- Text segment -
####

Tired old limes stand the test of time


As an author myself, Stephen King's novels might be considered essential reading. I'm ashamed to say this was a first for me, but it won't be the last. 

Like everyone, I've seen the film of The Green Mile. Unlike everyone, I've not heard the film as I was in denial about my hearing loss for the past two decades. All the films I've watched have been looked at and not heard, so my attention wandered. I remember the mouse resurrection and that's about it. My recollections of other King stories in film are similar - Carrie and the burning sports hall, The Shining and Crazy Jack with the axe.

There was an inertia I needed to overcome in even buying a Stephen King novel. I hate to walk with the crowd, Contrary Mary that I am. Eventually I picked up The Green Mile to complete a 3 for €10 offer in a shop in Dingle, Kerry. The title didn't even register with me at the time.

Then I opened the book, began to read, recognised the premise of large, unnatural John Coffey on Death Row and was hooked.

King uses Paul Edgecombe as first person narrator to great effect. The full horror of the death penalty is the overriding theme throughout. This is Death Row and execution is by electric chair so there are necessarily graphic scenes but they're gratifying without being gratuitous.

Most of the book takes place within E Block at the Cold Mountain State Penitentiary. It's claustrophobic. The sweat and tears of prisoners and guards alike flow before the reader's face and sometimes down the reader's face. Each character comes to life, and some to death, in full 3D technicolor and the story is all about their interaction. The plot is bare bones, the reader wishing that the characters would catch up with what the reader has already divined, praying for the salvation that comes for some and not for others.

Coffey's character is truly supernatural and would bring anyone close to Believing. I was simultaneously relieved and disappointed that Coffey let the gang off the hook in the end.

The wrap-up in the retirement home was very moving - to find love again at the end of the road, an absolution for wrongdoing and acknowledgement of human frailty in the face of death.

Once or twice I was perplexed by repetition at the start of new chapters but the author's afterword explains that the story was originally issued in instalments, so that's why recaps were built in.

This is the kind of book that I could read again immediately, but my wife has already swiped it out of my hand! So I'll have to go scour my bookshelves for The Shining or Carrie.

####

- What the task requires -
Using the review of The Green Mile, explain in one or two sentences why some new chapters begin with repetition.

- Source data -
####

F122 1.82 4.50 16.88; Zn131 0.20 5.77 17.67; Zn136 -1.45 2.36 17.70; F139 -1.02 7.49 18.41; F143 -3.04 9.21 18.76; F144 1.48 6.54 18.89; Al145 -1.78 8.33 19.78; Cl146 -1.21 4.35 18.75; C147 -2.79 7.04 20.81; H148 -2.14 6.37 21.37; H149 -3.46 7.52 21.53; H150 -3.42 6.40 20.18; C151 -0.58 9.72 20.42; H152 -0.12 10.28 19.60; H153 -1.09 10.45 21.06; H154 0.24 9.30 21.01"}, "notes_on_the_results": {"doubts": ["DFT also converged a saddle 0.29 eV lower, on a proposed path that it didn't follow. That may belong to only a part of the step or lead to a poorer product, or the barrier may be that much lower."]}, "run_times": ["search for a molecule's low forms with the learned potential OrbMol-v2, 2 runs (10 atoms): 18 to 21 s each on 8 vCPUs (AMD EPYC).", "search for the step's paths with the learned potential PET-MAD and D3(BJ) (154 atoms): 5,898 s on 16 vCPUs (AMD EPYC).", "r²SCAN+rVV10 relaxation, with the learned potential PET-MAD choosing the steps, 10 runs (144 to 154 atoms): 44 to 170 s each on 16 vCPUs (AMD EPYC, Intel Xeon).", "r²SCAN+rVV10 single point, with a search for lower electronic states, 13 runs (144 to 154 atoms): 71 to 136 s each on 16 vCPUs (AMD EPYC, Intel Xeon).", "r²SCAN+rVV10 relaxation of a molecule in the DFT code, with the learned potential PET-MAD choosing the steps, 3 runs (10 atoms): 19 to 42 s each on 8 vCPUs (AMD EPYC).", "r²SCAN+rVV10 single point of a molecule in the DFT code, with a search for lower electronic states, 5 runs (10 atoms): 26 to 54 s each on 8 vCPUs (AMD EPYC).", "r²SCAN+rVV10 search for saddles and their ends in the DFT code, with the learned potential PET-MAD choosing the steps (154 atoms): 2,018 s on 16 vCPUs (AMD EPYC).", "rev-vdW-DF2 single point of a molecule in the DFT code, with a search for lower electronic states, 4 runs (10 atoms): 18 to 37 s each on 8 vCPUs (AMD EPYC).", "RPBE single point of a molecule in the DFT code, with a search for lower electronic states, 4 runs (10 atoms): 11 to 21 s each on 8 vCPUs (AMD EPYC).", "HSE06-D3(BJ) single point of a molecule in the DFT code, with a search for lower electronic states, 4 runs (10 atoms): 29 to 37 s each on 8 vCPUs (AMD EPYC).", "rev-vdW-DF2 single point, with a search for lower electronic states, 3 runs (144 atoms): 48 to 76 s each on 16 vCPUs (AMD EPYC).", "RPBE single point, with a search for lower electronic states, 3 runs (144 atoms): 33 to 54 s each on 16 vCPUs (AMD EPYC).", "HSE06-D3(BJ) single point, with a search for lower electronic states, 2 runs (144 atoms): 15 to 17 s each on one H100.", "rev-vdW-DF2 single points on 4 structures in the DFT code, with a search for lower electronic states (154 atoms): 393 s on 16 vCPUs (AMD EPYC).", "RPBE single points on 4 structures in the DFT code, with a search for lower electronic states (154 atoms): 247 s on 16 vCPUs (AMD EPYC).", "HSE06-D3(BJ) single points on 4 structures in the DFT code, with a search for lower electronic states (154 atoms): 70 s on one H200.", "r²SCAN+rVV10 force constants by finite differences in the DFT code, 5 runs (144 to 154 atoms): 528 to 1,790 s each on 16 vCPUs (AMD EPYC).", "r²SCAN+rVV10 force constants by finite differences in the DFT code, 2 runs (10 atoms): 241 to 352 s each on 8 vCPUs (AMD EPYC).", "HSE06-D3(BJ) single point, with a search for lower electronic states (144 atoms): 15 s on one H200.", "ωB97M-V single point, with a search for lower electronic states, 2 runs (144 atoms): 29 to 31 s each on one H200.", "search for low forms with the learned potential PET-MAD and D3(BJ) (144 atoms): 975 s on 16 vCPUs (AMD EPYC).", "r²SCAN+rVV10 relaxation of a molecule in the DFT code, with the learned potential OrbMol-v2 choosing the steps, 2 runs (10 atoms): 19 to 28 s each on 16 vCPUs (AMD EPYC).", "a run of the DFT code that needed more memory, 2 runs (10 atoms): 33 to 49 s each on 8 vCPUs (AMD EPYC).", "ωB97M-V single point of a molecule in the DFT code, with a search for lower electronic states, 2 runs (10 atoms): 17 to 19 s each on one H200."]}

####

- Task solution -
The story was originally issued in instalments, so recaps were built in. The author's afterword explains this.